Given: \left ( x-y \right )\frac{dy}{dx}=x+2y

To find: we have to find the solution of given differential equation.

Hint: we will put y=vx \: and\: \frac{dy}{dx}=v+x\frac{dv}{dx}

Solution: we have,

\left ( x-y \right )\frac{dy}{dx}=x+2y            ..(i)

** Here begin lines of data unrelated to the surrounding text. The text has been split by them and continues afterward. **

Simulation summary

crystal; space group; case; theory; computed energy gap [eV]
SnPtSe4; P2/m; -; MGGAC; 0.00
NiAuSn; I4/mmm, #139; -; LDA; 0.00
BaSrMgAs2; Cmc21; at 2 GPa; GLLB-SC; 2.03
Ca2InGaN2; P4mm; at 9 GPa; HSE06; 0.00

Calculated properties

TASK gives CaBe2N2 (I4/mcm) a computed smallest direct gap of 3.736 eV. DD-RSH-CAM gives Ti substituting for Sc in ScVO4 (C2/c) (1 in 4) a computed energy gap between occupied and unoccupied states of 3.807 eV, a net magnetic moment of the simulation cell (spin only) of 1 μB and a maximum local spin moment of 1.011 μB. r2SCAN+D3(BJ) gives Bi₅SbTe₂S₇ (Cm, monoclinic) an E_form of -0.41 eV/atom. DFT (PBEsol) predicts that a neutral Pb vacancy (site 3 of 3) in Pb5Sn2S7 (P-1) (28-atom cell) has a mean radial displacement of the defect's first coordination shell (positive outward) of 0.088 Å and a largest displacement magnitude among host-lattice atoms of 0.173 Å.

Cs3AgAl4O8 (No. 63) by r2SCAN => formation energy -2.62 eV per atom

Computed values

Calculations on BiFeO3 [R3c] with DFT (LDA) (remark: not the ground state) yield a net magnetic moment of 0.69 μB/atom. In experiments on BiFeO3 (perovskite), the saturation moment per atom is 0.01 μB (in a saturating field, 5 K, weak ferromagnetism of canted antiferromagnet, epitaxial film, SQUID magnetometry). With PET-MAD-S 1.6 (machine-learned potential), we obtain for HfMgZn₄ [#216] (superlattice period 1 + 1) a formation energy of -0.14 eV/atom. With DFT-r2SCAN, we obtain for CdHgZn2S2Se2 [P3m1] (3 + 3 superlattice) a density of 5.708 g/cm³, a mean distance to the nearest neighbour of 2.419 Å, a lattice constant a of 4.080 Å, a lattice constant c of 40.31 Å, a mean distance from Hg to its 4 nearest neighbours of 2.577 Å and a mean distance from Cd to its 4 nearest neighbours of 2.560 Å. Calculations on FeCoPtNi [#160] with DFT-PBEsol yield a net magnetic moment of 1.33 μB/atom. In the lab, Fe0.25Co0.25Ni0.25Pt0.25 (alloy, Fm-3m) shows a saturation moment per atom of 1.464 μB (magnetization isotherm at 50 K). Calculations on Li₄Ag₂BiSb [#115] (superlattice period 3 + 3) with DFT-r2SCAN yield a volume of 18.7 Å³/atom. Calculations on ScN [#225] with DFT-PBEsol yield a density of states within about 0.4 eV of the Fermi level of 0.042 states/eV per atom. Calculations on an isolated sheet of BiSbTe₃ (bilayer, 180° twist, Te above subsurface Te) with DFT (LDA) yield a calculated smallest direct gap of 0.519 eV. With DFT-PBEsol, we obtain for MAX-phase V₂GaN a calculated band gap of 0.00 eV. With HSE06@PBE, we obtain for an isolated sheet of Bi₂S₃ (bilayer, parallel stacking, S over Bi) a calculated smallest direct gap of 1.364 eV. Calculations on MgZnCd2Te4 [Pmm2] (2 + 2 superlattice) with DFT-PBEsol yield a volume of 32.3 Å³/atom. With revPBE, we obtain for NiPd [#129] (superlattice period 2 + 2) a net magnetic moment of 0.47 μB/atom. Calculations on PdPtNi2Zn4 [Pmmm] (1 + 1 superlattice) with DFT-PBE yield a density of 10.58 g/cm³, a mean distance to the nearest neighbour of 2.585 Å, a lattice constant a of 2.824 Å, a lattice constant b of 3.369 Å, a lattice constant c of 11.22 Å and a mean distance from Pd to its 12 nearest neighbours of 2.709 Å.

It is homogeneous equation.

put y=vx \: and\: \frac{dy}{dx}=v+x\frac{dv}{dx}


\begin{aligned} &(x-v x)\left(v+x \frac{d v}{d x}\right)=x+2 v x \\ &\Rightarrow(1-v)\left(v+x \frac{d v}{d x}\right)=1+2 v \\ &\Rightarrow v+x \frac{d v}{d x}=\frac{1+2 v}{1-v} \\ &\Rightarrow x \frac{d v}{d x}=\frac{1+2 v}{1-v}-v \\ &\Rightarrow x \frac{d v}{d x}=\frac{1+2 v-v(1-v)}{1-v} \\ &\Rightarrow x \frac{d v}{d x}=\frac{1+2 v+v^{2}}{1-v} \end{aligned}

Separating the variables and integrating both side we get

\begin{aligned} &\int \frac{v-1}{1+2 v+v^{2}} d v=-\int \frac{d x}{x} \\ &\Rightarrow \int \frac{\frac{1}{2}(2 v+1)-\frac{3}{2}}{1+v+v^{2}} d v=-\log |x| \\ &\Rightarrow \frac{1}{2} \int \frac{(2 v+1)}{1+v+v^{2}}-\frac{3}{2} \int \frac{1}{1+v+v^{2}} d v=-\log |x| \\ &\Rightarrow \log \left|1+v+v^{2}\right|-3 \int \frac{1}{v^{2}+v+1+\left(\frac{1}{2}\right)^{4}-\left(\frac{1}{2}\right)^{2}}=-2 \log |x| \end{aligned}

\begin{aligned} &\left.\Rightarrow \log \left|v^{2}+v+1\right|-3 \frac{1}{\frac{\sqrt{3}}{2}} \tan ^{-1} \mid \frac{v+\frac{1}{2}}{\frac{\sqrt{3}}{2}}\right)=-2 \log |x|\\ &\text { Putting } \mathrm{v}=\frac{y}{x}\\ &\Rightarrow \log \left|\frac{y^{2}}{x^{2}}+\frac{y}{x}+1\right|-2 \sqrt{3} \tan ^{-1}\left(\frac{\frac{2 y}{x}+1}{\sqrt{3}}\right)=-\log |x|+c\\ &\Rightarrow \log \left|y^{2}+x y+x^{2}\right|-\log x^{2}-2 \sqrt{3} \tan ^{-1}\left(\frac{2 y+x}{x \sqrt{3}}\right)=-\log x^{2}+c\\ &\Rightarrow \log \left|y^{2}+x y+x^{2}\right|=c+2 \sqrt{3} \tan ^{-1}\left(\frac{2 y+x}{x \sqrt{3}}\right) \end{aligned}

It is given that y=0 when x=1

Putting y=0, x=1 in equation (ii) we get

\begin{aligned} &\Rightarrow \log |1|=c+2 \sqrt{3} \tan ^{-1}\left(\frac{1}{\sqrt{3}}\right) \\ &\Rightarrow 0=c+2 \sqrt{3} \times \frac{\pi}{6} \\ &\Rightarrow c=-\frac{\pi}{\sqrt{3}} \\ \end{aligned}

Putting value of c in equation (ii) we get

\begin{aligned} &\Rightarrow \log \left|y^{2}+x y+x^{2}\right|=2 \sqrt{3} \tan ^{-1}\left(\frac{2 y+x}{x \sqrt{3}}\right)-\frac{\pi}{\sqrt{3}} \end{aligned}

This is required solution.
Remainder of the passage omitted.